START EXTRACT PROVIDED
The contrast is striking. While foreign investors have been heavy sellers of Indian equities through 2026, offloading a net of around $29 billion in the first half of the year, they turned decisively positive on bonds in June. The turnaround reflects policy reforms that improved post-tax returns on government securities, attractive domestic yields, and the prospect of Indian bonds gaining greater weight in global indices. For an economy seeking to ease pressure on its balance of payments and currency, the return of foreign capital to the debt market is a welcome development. Here is what drove the bond inflows, why equities remain under pressure, and what it means going forward.
END EXTRACT PROVIDED
WHAT IS NEEDED - According to the article excerpt on foreign investment in Indian bonds and equities, what net amount of Indian equities did foreign investors offload in the first half of 2026?
START PROVIDED RECORDS
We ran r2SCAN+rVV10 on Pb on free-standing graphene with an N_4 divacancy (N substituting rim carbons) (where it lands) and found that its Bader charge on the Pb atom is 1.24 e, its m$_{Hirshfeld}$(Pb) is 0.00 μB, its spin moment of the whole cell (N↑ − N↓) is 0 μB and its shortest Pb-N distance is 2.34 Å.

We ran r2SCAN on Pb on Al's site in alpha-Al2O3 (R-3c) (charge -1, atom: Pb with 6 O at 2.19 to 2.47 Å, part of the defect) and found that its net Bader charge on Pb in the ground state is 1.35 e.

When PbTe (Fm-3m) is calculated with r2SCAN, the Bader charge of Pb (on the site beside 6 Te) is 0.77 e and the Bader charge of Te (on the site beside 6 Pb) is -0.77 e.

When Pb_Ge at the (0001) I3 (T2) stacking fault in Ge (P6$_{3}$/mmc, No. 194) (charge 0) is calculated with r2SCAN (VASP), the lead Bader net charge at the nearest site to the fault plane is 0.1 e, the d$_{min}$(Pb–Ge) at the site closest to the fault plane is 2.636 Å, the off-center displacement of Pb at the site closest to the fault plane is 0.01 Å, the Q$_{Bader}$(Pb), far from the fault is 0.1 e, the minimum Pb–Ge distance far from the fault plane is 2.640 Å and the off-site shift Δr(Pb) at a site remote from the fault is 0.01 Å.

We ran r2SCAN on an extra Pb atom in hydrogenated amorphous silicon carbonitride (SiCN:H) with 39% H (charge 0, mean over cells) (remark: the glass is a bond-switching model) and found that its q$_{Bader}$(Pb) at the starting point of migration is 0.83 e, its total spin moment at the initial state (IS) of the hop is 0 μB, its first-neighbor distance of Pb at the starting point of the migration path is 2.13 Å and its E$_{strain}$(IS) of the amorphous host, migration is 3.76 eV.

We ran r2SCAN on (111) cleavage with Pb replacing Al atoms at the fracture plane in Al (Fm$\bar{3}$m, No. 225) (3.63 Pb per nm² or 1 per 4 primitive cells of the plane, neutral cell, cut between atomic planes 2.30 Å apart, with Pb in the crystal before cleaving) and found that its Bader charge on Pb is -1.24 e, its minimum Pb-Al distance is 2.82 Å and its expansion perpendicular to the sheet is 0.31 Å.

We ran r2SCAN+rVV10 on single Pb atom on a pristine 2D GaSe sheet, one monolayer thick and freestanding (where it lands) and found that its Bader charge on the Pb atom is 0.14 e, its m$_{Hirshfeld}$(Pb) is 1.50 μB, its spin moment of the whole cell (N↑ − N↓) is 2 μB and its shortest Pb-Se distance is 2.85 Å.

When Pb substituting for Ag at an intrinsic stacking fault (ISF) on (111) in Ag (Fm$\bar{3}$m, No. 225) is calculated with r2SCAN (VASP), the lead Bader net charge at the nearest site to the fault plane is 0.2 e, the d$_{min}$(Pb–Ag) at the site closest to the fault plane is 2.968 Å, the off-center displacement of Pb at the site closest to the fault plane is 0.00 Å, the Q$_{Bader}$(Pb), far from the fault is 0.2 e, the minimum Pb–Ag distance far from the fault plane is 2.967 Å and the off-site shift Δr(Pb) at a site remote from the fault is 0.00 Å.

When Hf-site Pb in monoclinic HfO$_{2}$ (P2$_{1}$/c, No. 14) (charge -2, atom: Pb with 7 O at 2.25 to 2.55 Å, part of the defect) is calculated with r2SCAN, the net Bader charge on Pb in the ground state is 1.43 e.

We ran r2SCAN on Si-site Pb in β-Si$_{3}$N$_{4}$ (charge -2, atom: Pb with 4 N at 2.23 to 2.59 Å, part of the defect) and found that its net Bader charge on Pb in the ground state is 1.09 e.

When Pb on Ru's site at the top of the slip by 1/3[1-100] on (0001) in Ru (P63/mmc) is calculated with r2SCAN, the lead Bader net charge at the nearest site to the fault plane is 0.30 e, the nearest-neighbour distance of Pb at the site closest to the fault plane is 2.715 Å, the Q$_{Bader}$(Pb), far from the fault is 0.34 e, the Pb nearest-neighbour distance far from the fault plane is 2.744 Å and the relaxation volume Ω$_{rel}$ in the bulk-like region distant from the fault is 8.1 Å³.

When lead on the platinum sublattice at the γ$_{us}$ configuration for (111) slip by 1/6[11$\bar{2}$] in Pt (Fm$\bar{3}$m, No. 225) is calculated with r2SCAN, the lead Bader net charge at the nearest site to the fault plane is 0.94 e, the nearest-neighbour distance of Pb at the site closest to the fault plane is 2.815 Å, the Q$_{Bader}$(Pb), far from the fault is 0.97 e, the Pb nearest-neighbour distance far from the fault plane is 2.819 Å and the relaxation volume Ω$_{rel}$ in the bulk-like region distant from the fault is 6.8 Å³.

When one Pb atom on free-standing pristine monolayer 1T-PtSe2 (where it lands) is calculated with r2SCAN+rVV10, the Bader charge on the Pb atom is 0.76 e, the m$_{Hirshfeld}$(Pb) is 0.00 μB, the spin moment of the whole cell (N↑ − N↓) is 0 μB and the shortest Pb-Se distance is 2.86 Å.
END PROVIDED RECORDS
WRITTEN RESPONSE - Around $29 billion